__Task item__: Identify each line below that contains the word "Debye", and copy it out.

__Information shown__:
First-principles data

Compound  Space group  System  Theory  Remark  Result
MnFeAl2  Cmcm  (110) surface, 8.1 Å film  HSE06  -  density of states within about 0.2 eV of the Fermi energy 0.296 states/eV per atom; degree of spin polarisation around E_F -10.83 %; largest local magnetic moment (spin contribution) 3.810 Bohr magnetons
tetragonal CoPdNi₂  P4/mmm  (110) face, film thickness 9.1 Å  HSE06  doubtful: the run may have ended in a false, metastable or unconverged electronic or spin state  density of states within about 0.2 eV of the Fermi energy 0.158 states/eV per atom; degree of spin polarisation around E_F -4.87 %; largest local magnetic moment (spin contribution) 2.267 Bohr magnetons
monoclinic AuCu₂In₄  C2/m  (100) face, film thickness 7.1 Å  HISS  -  density of states within about 0.2 eV of the Fermi energy 0.270 states/eV per atom
rhombohedral CaPd₄Ga₂Al  R3̄m  (101̄0) face, film thickness 5.0 Å  PBEsol  doubtful  density of states within about 0.2 eV of the Fermi energy 0.409 states/eV per atom
tetragonal MoRh₂Zn  P4/mmm  -  TM  -  density of states within about 0.2 eV of the Fermi energy 0.605 states/eV per atom; average band velocity magnitude at E_F 5.374 10⁵ m/s
Ti₄AgZn  -  (110) film, thickness ~8 Å, Li replacing the outermost Ag atoms  PBEsol  -  density of states within about 0.2 eV of the Fermi energy 0.995 states/eV per atom; degree of spin polarisation around E_F 15.25 %; largest local magnetic moment (spin contribution) 0.894 Bohr magnetons
orthorhombic Ti₂TaGe₆  C222  (001) face, film thickness 13.5 Å  PBEsol  -  density of states within about 0.2 eV of the Fermi energy 0.683 states/eV per atom
trigonal CoAu₃Al₆  P3m1  (112̄0) face, film thickness 6.3 Å  LDA  doubtful  density of states within about 0.2 eV of the Fermi energy 0.466 states/eV per atom
CoIn2  Fddd  (010) surface, 7.0 Å film  r2SCAN  -  density of states within about 0.2 eV of the Fermi energy 0.434 states/eV per atom; degree of spin polarisation around E_F -23.85 %; largest local magnetic moment (spin contribution) 1.675 Bohr magnetons
HfAuCuIn  -  (110) film, slab thickness of about 9 Å  PBEsol  -  density of states within about 0.2 eV of the Fermi energy 0.472 states/eV per atom
YZnNiGe2  I-4m2  (100) surface, 4.0 Å film  r2SCAN  doubtful  density of states within about 0.2 eV of the Fermi energy 0.326 states/eV per atom
tetragonal AgZn₂Ga  P4/mmm  -  mBEEF  -  density of states within about 0.2 eV of the Fermi energy 0.262 states/eV per atom
tetragonal BaZrIr  P4/nmm  (100) face, film thickness 7.0 Å  LDA  -  density of states within about 0.2 eV of the Fermi energy 1.531 states/eV per atom
cubic AuZnGe  F4̄3m  (110) face, film thickness 6.4 Å  optB88-vdW  -  density of states within about 0.2 eV of the Fermi energy 0.324 states/eV per atom
tetragonal TiNb₄Mo₅  P4/mmm  (110) face, film thickness 6.8 Å  r2SCAN  doubtful  density of states within about 0.2 eV of the Fermi energy 0.991 states/eV per atom
tetragonal PdZrSb₂  P4/nmm  -  r2SCAN  -  density of states within about 0.2 eV of the Fermi energy 0.358 states/eV per atom
Mn3Co2  -  (001) film, about 9 Å thick ({11-21} on the underlying hexagonal axes)  BEEF-vdW  doubtful  density of states within about 0.2 eV of the Fermi energy 1.320 states/eV per atom; degree of spin polarisation around E_F -7.64 %; largest local magnetic moment (spin contribution) 3.352 Bohr magnetons
Y3PtAl3Si2  P-62m  (10-10) surface, 11.8 Å film  HSE06  doubtful  density of states within about 0.2 eV of the Fermi energy 0.216 states/eV per atom
rhombohedral Ti₂Au₂C  R3̄m  (101̄1) face, film thickness 10.5 Å  r2SCAN+SOC  -  density of states within about 0.2 eV of the Fermi energy 0.524 states/eV per atom
trigonal silicon monotelluride  P3̄m1  sheet, 2-layer-thick film  LDA  -  density of states within about 0.2 eV of the Fermi energy 0.146 states/eV per atom
HfNbCSn  -  (10-10) film, thickness ~8 Å, Ge replacing the outermost Sn atoms  LDA  -  density of states within about 0.2 eV of the Fermi energy 0.677 states/eV per atom
ScCrAs2  R-3m  (11-20) surface, 3.8 Å film  HSE06  -  density of states within about 0.2 eV of the Fermi energy 0.198 states/eV per atom; degree of spin polarisation around E_F 99.79 %; largest local magnetic moment (spin contribution) 3.383 Bohr magnetons
NiAgIn2  Imm2  (010) surface, 4.3 Å film  r2SCAN  doubtful: the cells may differ in a second way, such as a distortion that only some of them made, so their differences needn't come from the stated change  density of states within about 0.2 eV of the Fermi energy 0.643 states/eV per atom
Fr2NbBr6  Fm-3m  -  SCAN+rVV10  -  density of states within about 0.2 eV of the Fermi energy 1.303 states/eV per atom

Simulation summary

## Yb$_{3}$AgHg$_{2}$Ge$_{3}$ (Amm2, orthorhombic)
PBEsol results
longitudinal acoustic velocity (polycrystalline average): 3.391 km/s
polycrystalline transverse sound velocity: 1.911 km/s
Debye temperature from elastic wave velocities: 229.6 K

## PdGeS2Se (C2/m)
vdW-DF2 results
theoretical max. energy gap near E$_{F}$: 1.052 eV
theoretical electronic gap between occupied and empty levels: 1.052 eV

## (11-20)-oriented Ga$_{4}$BAs$_{3}$Sb$_{2}$ surface (R3m, rhombohedral), 6.0 Å film
PBEsol results
electron affinity χ: 4.8 eV

## SrNiGa3 (I4mm), (100) surface, 6.4 Å film
PBEsol results
theoretical VBM–CBM gap: 0.0 eV

## (101)-oriented Ba$_{2}$Sr$_{2}$Zn surface (I4/mmm, tetragonal), 12.1 Å film
HSE06 results
density of states within about 0.2 eV of the Fermi energy: 1.212 states/eV per atom

## Sr4Te3 (C2/m)
r2SCAN results
atomic volume: 41 Å³/atom

## LaZr$_{15}$Si$_{8}$ (Imm2, orthorhombic)
rev-vdW-DF2 results
density of states within about 0.4 eV of the Fermi energy: 0.681 states/eV per atom

## germanium disulphide (P4$_{2}$/nmc, tetragonal), silicon incorporated on the germanium sublattice (Si$_{Ge}$), 1 in 8
TASK results
theoretical max. energy gap near E$_{F}$: 2.163 eV
theoretical electronic gap between occupied and empty levels: 2.163 eV
measured: undoped GeS2 (amorphous, glass): optical gap = 3.2 eV (approximate)

## TaSn$_{3}$S$_{8}$ (P-3m1, trigonal), selenium incorporated on the sulfur sublattice (Se$_{S}$) (site 4 of 4), 1 in 24
PET-MAD-S 1.6 (machine-learned potential) results
remark: doubtful: it includes the strain energy of another functional's geometry
substitutional energy: 0.2 eV

## BaPbO2 (Pmc21)
vdW-DF-C09 results
remark: doubtful
CBM effective mass: 0.57 m_e

## BaMgS$_{2}$O$_{8}$ (R-3, rhombohedral), neutral barium vacancy (V$_{Ba}$), 48-atom cell
r2SCAN results
average outward movement of the atoms coordinating the defect site: 0.061 Å
maximum atomic displacement in the host lattice: 0.072 Å

## cubic strontium titanium trioxide, nickel incorporated on the titanium sublattice (Ni$_{Ti}$), 25% Ni
evGW0@PBEsol results
theoretical max. energy gap near E$_{F}$: 2.252 eV
theoretical electronic gap between occupied and empty levels: 2.252 eV
measured: undoped SrTiO3 (Pm-3m): band gap = 3.2 eV (powder, photoelectrochemical photocurrent spectrum)

## (110)-oriented L10 PtHg surface, 4.2 Å film
HSE06 results
theoretical VBM–CBM gap: 0.0 eV

## HfZr$_{4}$Zn$_{3}$ (P4/mmm, tetragonal), titanium incorporated on the zirconium sublattice (Ti$_{Zr}$) (next to 4 Hf, 4 Zn and 4 Zr), 1 in 16
N12 results
remark: doubtful: it includes the strain energy of another functional's geometry
substitutional energy: 0.2 eV

## (10-11)-oriented Ti$_{7}$Cr$_{6}$ surface (R-3m, rhombohedral), 12.3 Å film
HSE06 results
density of states within about 0.2 eV of the Fermi energy: 0.715 states/eV per atom

## V$_{2}$Ru$_{3}$Ir$_{3}$ (P-6m2, hexagonal), gold incorporated on the iridium sublattice (Au$_{Ir}$), 1 in 9
optB88-vdW results
density of states within about 0.4 eV of the Fermi energy: 0.987 states/eV per atom

## MoWNi$_{6}$Ga$_{4}$ (I4/mmm, tetragonal)
MACE-MPA-0 (machine-learned potential) results
polycrystalline transverse sound velocity: 2.481 km/s
Debye temperature from elastic wave velocities: 357.1 K

## (001)-oriented Ca$_{4}$O$_{3}$F$_{2}$ surface (C2/m, monoclinic), 14.3 Å film
r²SCAN+D4 results
electron affinity χ: 0.8 eV

## LaFe$_{2}$Si (R3m, rhombohedral)
LDA results
density of states within about 0.2 eV of the Fermi energy: 0.959 states/eV per atom
average v$_{F}$: 2.324 10⁵ m/s
degree of spin polarisation around E$_{F}$: 13.27 %
largest on-site spin moment: 1.271 μ_B

## (11-20)-oriented Hf$_{2}$Ti$_{2}$C$_{3}$N surface (R-3m, rhombohedral), 4.7 Å film
r2SCAN results
work function φ: 3.7 eV

## (010)-oriented AgGa$_{2}$Al$_{3}$ surface (C2/m, monoclinic), 4.3 Å film
PBEsol results
remark: doubtful
density of states within about 0.2 eV of the Fermi energy: 0.444 states/eV per atom

## CdTe (Pnma), (100) surface, 14.1 Å film
PBEsol+D3(BJ) results
E$_{vac}$ − E$_{VBM}$: 5.7 eV
measured: CdTe (phase not stated): ionisation energy = 5.78 eV (p-type, quoted as hole affinity)

## ordered RuGe$_{0.25}$Si$_{0.75}$ (P4/mmm, tetragonal)
PBEsol results
theoretical VBM–CBM gap: 0.0 eV

## TiW4 (I4/m), (101) surface, 8.6 Å film
mBEEF results
remark: doubtful: it includes the strain energy of another functional's geometry
surface energy σ: 3.5 J/m^2

## (010)-oriented NaO$_{2}$Br surface (P2$_{1}$/c, monoclinic), 11.3 Å film
r2SCAN results
theoretical VBM–CBM gap: 2.4 eV

## Sc$_{2}$HfPd$_{3}$Ge$_{3}$ (Amm2, orthorhombic)
PBEsol results
atomic volume: 17 Å³/atom

## rock-salt titanium(IV) carbide (Fm-3m, cubic), silver incorporated on the titanium sublattice (Ag$_{Ti}$), 1 in 16
MVS results
density of states within about 0.4 eV of the Fermi energy: 0.181 states/eV per atom

## HfNb2TiO8 (Imm2), (100) surface, 10.1 Å film
SCAN+rVV10 results
remark: doubtful: a label or description may not fit the structure that was computed
work function φ: 4.0 eV

## Ba$_{2}$Cu$_{2}$Cd$_{2}$S$_{5}$ (C2/m, monoclinic)
Hartree-Fock results
theoretical max. energy gap near E$_{F}$: 8.776 eV
theoretical electronic gap between occupied and empty levels: 8.776 eV
measured: band gap = 2.21 eV (UV-vis diffuse reflectance)

## BaGaAlS$_{4}$ (P4/nbm, tetragonal), neutral interstitial gallium (Ga$_{i}$), 28-atom cell
DD-RSH-CAM results
theoretical max. energy gap near E$_{F}$: 2.816 eV
theoretical electronic gap between occupied and empty levels: 1.119 eV
net magnetic moment of the simulation cell (spin only): 1 μ_B
largest on-site spin moment: 0.434 μ_B

## Mo3VS7Te (Pm)
optB88-vdW results
density of states within about 0.4 eV of the Fermi energy: 0.385 states/eV per atom

## (110)-oriented rubidium aluminate surface (I-42d, tetragonal), 15.8 Å film
SevenNet-l3i5 (machine-learned potential) results
surface energy σ: 1.1 J/m^2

__Result for this task__:
Debye temperature from elastic wave velocities: 229.6 K
Debye temperature from elastic wave velocities: 357.1 K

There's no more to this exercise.